### WHAT NEEDS TO BE DONE
Using the article on disaster movies, answer each of the following briefly.
(a) Which actor plays the father in The Road?
(b) What kind of landscape do the father and son travel across?
(c) Who scored a big hit with 2012?

Wednesday 13 November 2019

Fire, flood or ice, we love a disaster

John Hillcoat's The Road, which opened nationwide yesterday, is easily the most sophisticated disaster movie you'll ever see, and must go down as the Citizen Kane of an often ropey genre. This may be because the film ignores the disaster itself, and concentrates instead on the human consequences of a global cataclysm.

Based on Cormac McCarthy's acclaimed 2006 novel, the film stars Viggo Mortensen as a father who struggles to keep himself and his young son alive and sane after an unspecified disaster -- it could be nuclear, it might be environmental -- destroys the world's infrastructure and leads to a total social breakdown.

It's grim stuff, as they must avoid gangs of cannibals while they travel across a sunless, treeless landscape, and if ever anyone needed a wake-up call about the possible consequences of global warming, this will do nicely thank you very much. Though a cut above your normal disaster romp, it's only the latest in a series of films that have revived the much-maligned genre.

Late last year Roland Emmerich scored a big hit with 2012, a ridiculously overblown epic about an unfortunate alignment of planets that leads to a devastating global flood.

### DATA SECTION
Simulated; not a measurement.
{"formula": "Bi7O5F11", "space_group": "C2", "property": "an insulator's optical gap, which is its quasiparticle gap less the exciton's binding", "method": {"name": "G₀W₀ with the Bethe–Salpeter equation, starting from the crystal as relaxed in r²SCAN", "program": "dft", "as_run": ["Optical gap by G₀W₀ and the Bethe–Salpeter equation, in the DFT code, from r²SCAN's states on its structure from r²SCAN. Spin–orbit coupling, phonons and the ions' screening are left out."], "by_quantity": ["optical gap: G₀W₀ and the Bethe–Salpeter equation, for the lowest exciton, which may be dark or indirect"], "in_general": "The lowest singlet exciton's binding energy is taken off G₀W₀'s gap from r²SCAN, which copper can make 1 eV too low. Spin–orbit coupling, phonons and the ions' screening are left out. The result missed 45 measured optical gaps above 3 eV by 0.4 eV on average, against HSE06's 0.8. It was 0.3 eV too high in d⁰ and f⁰ oxides under 5 eV, probably partly because our basis is incomplete, and averaged 0.3 too low above 5 eV. The DFT code calculates the quasiparticle levels and solves the equation. Our own scripts extrapolate both in k-points and basis, subtract the binding from the gap, and use the Wannier–Mott formula for an exciton that is too wide.", "caveats": ["No parameter was fitted to measurement, but r²SCAN is G₀W₀'s usual start here because it came nearest to measured gaps in tests, which may have included this crystal."]}, "notes": ["Optical gap by G₀W₀ and the Bethe–Salpeter equation, in the DFT code, from r²SCAN's states on its structure from r²SCAN. Spin–orbit coupling, phonons and the ions' screening are left out."], "structure": {"cell": {"a": 13.547, "b": 5.536, "c": 9.178, "beta": 95.73}, "sites": [["Bi", "2a", 0, 0, 0], ["Bi", "4c", 0.0693, 0.6078, 0.7119], ["Bi", "4c", 0.1251, 0.0232, 0.4206], ["Bi", "4c", 0.193, 0.5953, 0.1392], ["O", "2b", 0, 0.8096, 0.5], ["O", "4c", 0.0573, 0.8233, 0.2257], ["O", "4c", 0.107, 0.7295, 0.9499], ["F", "2b", 0, 0.3037, 0.5], ["F", "4c", 0.0578, 0.3321, 0.2169], ["F", "4c", 0.1418, 0.972, 0.6918], ["F", "4c", 0.179, 0.2434, 0.981], ["F", "4c", 0.1894, 0.6587, 0.4643], ["F", "4c", 0.2439, 0.9671, 0.2419]], "relaxed_in": "r²SCAN", "starting_structure": "a measured one from the Crystallography Open Database"}, "values": {"optical_gap_by_G₀W₀_and_the_Bethe–Salpeter_equation_in_eV": 5.35, "energy_of_the_lowest_direct_exciton_by_G₀W₀_and_the_Bethe–Salpeter_equation_in_eV": 5.38, "excess_of_the_least_direct_gap_over_the_band_gap_by_G₀W₀_before_the_exciton_in_eV": 0.03, "binding_energy_of_the_exciton_that_the_optical_gap_counts_in_eV": 0.68, "band_gap_by_G₀W₀_before_the_exciton_in_eV": 6.03, "is_found_to_have_a_dark_or_weak_lowest_exciton_with_no_bright_line_within_0.4_eV_(counted_as_no_if_its_brightness_isn't_calculated)": false}, "notes_on_the_results": {"notes": ["Band gap by G₀W₀: 6.03 eV, indirect, from the zone-boundary point k = (0, 0, 0.5) to the zone-boundary point k = (1, 0, 0). The least direct gap is 6.06 eV, at the zone-boundary point k = (0, 0, 0.5). Other k-points, in another valley or along a flat band, lie so near an edge in energy that whether the gap is direct is too close to tell. Taken at face value, the valence band is 0.01 eV lower at the zone-boundary point k = (0.5, 0.5, −0.5) than at the zone-boundary point k = (0, 0, 0.5), and the conduction band is 0.03 eV higher at the zone-boundary point k = (0, 0, 0.5) than at the zone-boundary point k = (1, 0, 0). In r²SCAN the valence-band top is at a point near k = (0, 0.35, 0.5), where G₀W₀'s band is too near its own top to tell which is higher. Here k is in the reciprocal axes of the conventional cell.", "On r²SCAN's bands, all moved by one shift, the equation binds the lowest singlet exciton by 0.71 eV below the least direct gap, with an electronic permittivity of 3.61 in the random-phase approximation, after numerical corrections to the 0.71 and 0.71 eV that meshes of 32 and 48 k-points give. On G₀W₀'s own levels, by a run on a coarse mesh, that becomes 0.68 eV.", "The lowest singlet is bright.", "Optical gap: 5.35 eV, with a numerical error of about 0.10 eV. The binding energy is taken off the band gap, which lies a little under the least direct one.", "Spin–orbit coupling narrows r²SCAN's gap by 0.59 eV, which isn't included."], "on_the_method": {"uncertainty_of_the_calculation": {"optical gap": "0.1 eV"}}}, "run_times": {"this_calculation": ["G₀W₀@r²SCAN quasiparticle energies with their ground state, 3 runs (23 atoms): from 27 s (4 k-points, 971 bands, 105 eV screening cutoff) to 78 s (4 k-points, 1,782 bands, 165 eV screening cutoff) on 16 vCPUs (Intel Xeon), summing to 2.3 min.", "G₀W₀@r²SCAN quasiparticle energies with their ground state, 2 runs (23 atoms): 59 s (4 k-points, 3,394 bands, 260 eV screening cutoff) and 87 s (24 k-points, 884 bands, 100 eV screening cutoff) on 60 vCPUs (AMD EPYC).", "G₀W₀@r²SCAN quasiparticle energies with their ground state (23 atoms, 4 k-points, 884 bands, 100 eV screening cutoff): 32 s on 4 vCPUs (AMD EPYC).", "r²SCAN single point with band energies, 2 runs (23 atoms, 30 k-points): 16 s (bands at 8 k-points) and 16 s (bands at 3 k-points) on 4 vCPUs (AMD EPYC).", "r²SCAN single point with band energies, 3 runs (23 atoms, 108 k-points): from 10 s (bands at 1 k-point) to 31 s (bands at 53 k-points) on 16 vCPUs (AMD EPYC), summing to 54 s.", "r²SCAN DFPT permittivity and Born charges with their ground state (23 atoms, 45 k-points, 96-point k-mesh for the field's response in a reduced basis): 2.9 min on 16 vCPUs (AMD EPYC).", "BSE@r²SCAN singlet and triplet excitons with their ground state and RPA screening, 4 runs (23 atoms): from 2.0 min (32 k-points, 21 valence and 11 conduction bands, 275 empty bands in the screening, 50 eV screening cutoff) to 23 min (32 k-points, 37 valence and 19 conduction bands, 897 empty bands in the screening, 110 eV screening cutoff) on 16 vCPUs (Intel Xeon), summing to 38 min.", "BSE@G₀W₀@r²SCAN singlet exciton with its quasiparticle energies and ground state (23 atoms, 32 k-points, 21 valence and 11 conduction bands, 778 empty bands in the screening, 100 eV screening cutoff): 32 min on 16 vCPUs (AMD EPYC).", "r²SCAN+SOC single point with band energies (23 atoms, 30 k-points, with a search for the band edges over many further k-points): 83 s on 16 vCPUs (Intel Xeon).", "Together these used 23 vCPU-hours."]}}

### ANSWER SPACE
(a) Viggo Mortensen
(b) A sunless, treeless landscape
(c) Roland Emmerich